There are 20 students in the program -- mostly from Wofford -- and majors run the gamut from philosophy to government to English. The cost is $2,900, which includes tuition, books, materials, and room and board, with students residing together at Wofford's Village apartments.

Mariel Calhoun, a rising sophomore at Furman University and 2008 Spartanburg High graduate, said she wanted to get in on the ground floor of such an "ingenious" concept, with potential growth of the program possibly hinging on her group's performances.

"This is something that can really help us before we have to be in an awkward business situation, especially if you're the youngest person in the crowd," Calhoun said. "We gain the experience to get up and talk in front of a group, so that when we actually are getting paid to do it, we can do it very well."

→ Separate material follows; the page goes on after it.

Neural-network predictions (not first-principles results)

Within ML-r2SCAN meta-GGA, non-crystalline 36TiO2-34PbO-30ZrO2 (mol%) (remark: a learned potential made the glass) is found to have a dielectric constant κ (static) of 25. Within ML-r2SCAN meta-GGA, amorphous Ta39C33Ge28 oxide (remark: a learned potential made the glass) is found to have a dielectric constant κ (static) of 10. amorphous Ge40Se51Te9 was studied in ML-r2SCAN meta-GGA (remark: a learned potential made the glass), where its dielectric constant κ (static) equals 14. Within ML-r2SCAN meta-GGA, non-crystalline 71.8SiO2-28.2In2O3 (mol%) (remark: a learned potential made the glass) is found to have a dielectric constant κ (static) of 8. Within ML-r2SCAN meta-GGA, non-crystalline 59ZnO-33SnO2-8ZrO2 (mol%) (remark: a learned potential made the glass) is found to have a dielectric constant κ (static) of 15. amorphous Ge8Se90S2 was studied in ML-r2SCAN meta-GGA (remark: a learned potential made the glass), where its dielectric constant κ (static) equals 8. Within ML-r2SCAN meta-GGA, amorphous Fe42Zn39Hf19 oxide (remark: a learned potential made the glass) is found to have a dielectric constant κ (static) of 16. Within ML-r2SCAN meta-GGA, non-crystalline Ge26As31S43 (remark: a learned potential made the glass) is found to have a dielectric constant κ (static) of 11. Within ML-r2SCAN meta-GGA, non-crystalline 50.4Al2O3-36.1SiO2-13.5ZrO2 (mol%) (remark: a learned potential made the glass) is found to have a dielectric constant κ (static) of 8. amorphous Hf87Al13 oxynitride with 41% N was studied in ML-r2SCAN meta-GGA (remark: a learned potential made the glass), where its dielectric constant κ (static) equals 22. Within ML-r2SCAN meta-GGA, amorphous In80Sn10Al10 oxide (remark: a learned potential made the glass) is found to have a dielectric constant κ (static) of 15. amorphous Te69Nb24Si7 oxide was studied in ML-r2SCAN meta-GGA (remark: a learned potential made the glass), where its dielectric constant κ (static) equals 23. non-crystalline 69SiO2-24GeO2-7CaO (mol%) was studied in ML-r2SCAN meta-GGA (remark: a learned potential made the glass), where its dielectric constant κ (static) equals 4.9. non-crystalline 44.8HfO2-21.2Al2O3-33.9BaO (mol%) was studied in ML-r2SCAN meta-GGA (remark: a learned potential made the glass), where its dielectric constant κ (static) equals 13. Within ML-r2SCAN meta-GGA, non-crystalline 27.4Al2O3-40.8HfO2-31.8ZrO2 (mol%) (remark: a learned potential made the glass) is found to have a dielectric constant κ (static) of 16. amorphous In76W24 oxide was studied in ML-r2SCAN meta-GGA (remark: a learned potential made the glass), where its dielectric constant κ (static) equals 17. Within ML-r2SCAN meta-GGA, amorphous Al47Ta27Zn22Mg4 oxide (remark: a learned potential made the glass) is found to have a dielectric constant κ (static) of 12. Within ML-r2SCAN meta-GGA, amorphous Si81Y19 oxynitride with 11% N (remark: a learned potential made the glass) is found to have a dielectric constant κ (static) of 6.7. non-crystalline 57.3SiO2-38.5SnO2-4.2Al2O3 (mol%) was studied in ML-r2SCAN meta-GGA (remark: a learned potential made the glass), where its dielectric constant κ (static) equals 7.1. Within ML-r2SCAN meta-GGA, amorphous Si38Al35La14N13 oxide (remark: a learned potential made the glass) is found to have a dielectric constant κ (static) of 8. non-crystalline Ge30Te61Sb9 was studied in ML-r2SCAN meta-GGA (remark: a learned potential made the glass), where its dielectric constant κ (static) equals 33. Within ML-r2SCAN meta-GGA, non-crystalline Ge52Sb14S23Te11 (remark: a learned potential made the glass) is found to have a dielectric constant κ (static) of 25. non-crystalline 61.3Ta2O5-29ZrO2-9.7SnO2 (mol%) was studied in ML-r2SCAN meta-GGA (remark: a learned potential made the glass), where its dielectric constant κ (static) equals 19. non-crystalline Si0.89Al0.11O0.385N1.04 was studied in ML-r2SCAN meta-GGA (remark: a learned potential made the glass), where its dielectric constant κ (static) equals 8.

It's also a benefit for the businesses. Chamber of Commerce President and CEO David Cordeau and Jessica Osborne, communications director, said they were impressed with Calhoun's group and what they can offer.

"I think it's wonderful that we're going to have a fresh set of eyes come in and look at our communications strategy," Osborne said. "It's a mutual benefit for us and for them as we're gaining the insight of this budding consultant team, but at the same time able to reach out to the community and give back to education. We're giving them this opportunity to gain some real-world experience, to really help us with a real-world problem in real time, and put something wonderful on their resume that they were able to help us on this project."

In the four weeks, Calhoun's team will help provide more in-depth outreach than the chamber can perform with its current staff. The students will work to determine how the chamber can better communicate with its members, gaining feedback and developing strategies in better utilizing information sources such as the chamber's Web site, social networking sites and e-newsletters.

"They've got a pretty hefty task ahead of them," said Jennifer Dillenger, IPD's program director and student adviser for the chamber's consulting group.

Students in all three consulting groups will make formal presentations to their respective businesses the first week in August.

"There's really no faking it. It's the real world. This is a real issue for the Chamber of Commerce, and either you did the work and you come up with a great plan that they can implement or you didn't," said Monier Abusaft, a rising junior.

Abusaft is a religion major and eventually would like to attend law school.

"These are things I'm going to have to do -- sit down with other attorneys or colleagues in a room where you have to articulate yourself, show business etiquette, things we're learning every day," he said. "We're working on how to present ourselves in as professional a manner as we can and learning things that most people will have to learn on the job. We'll already be ahead."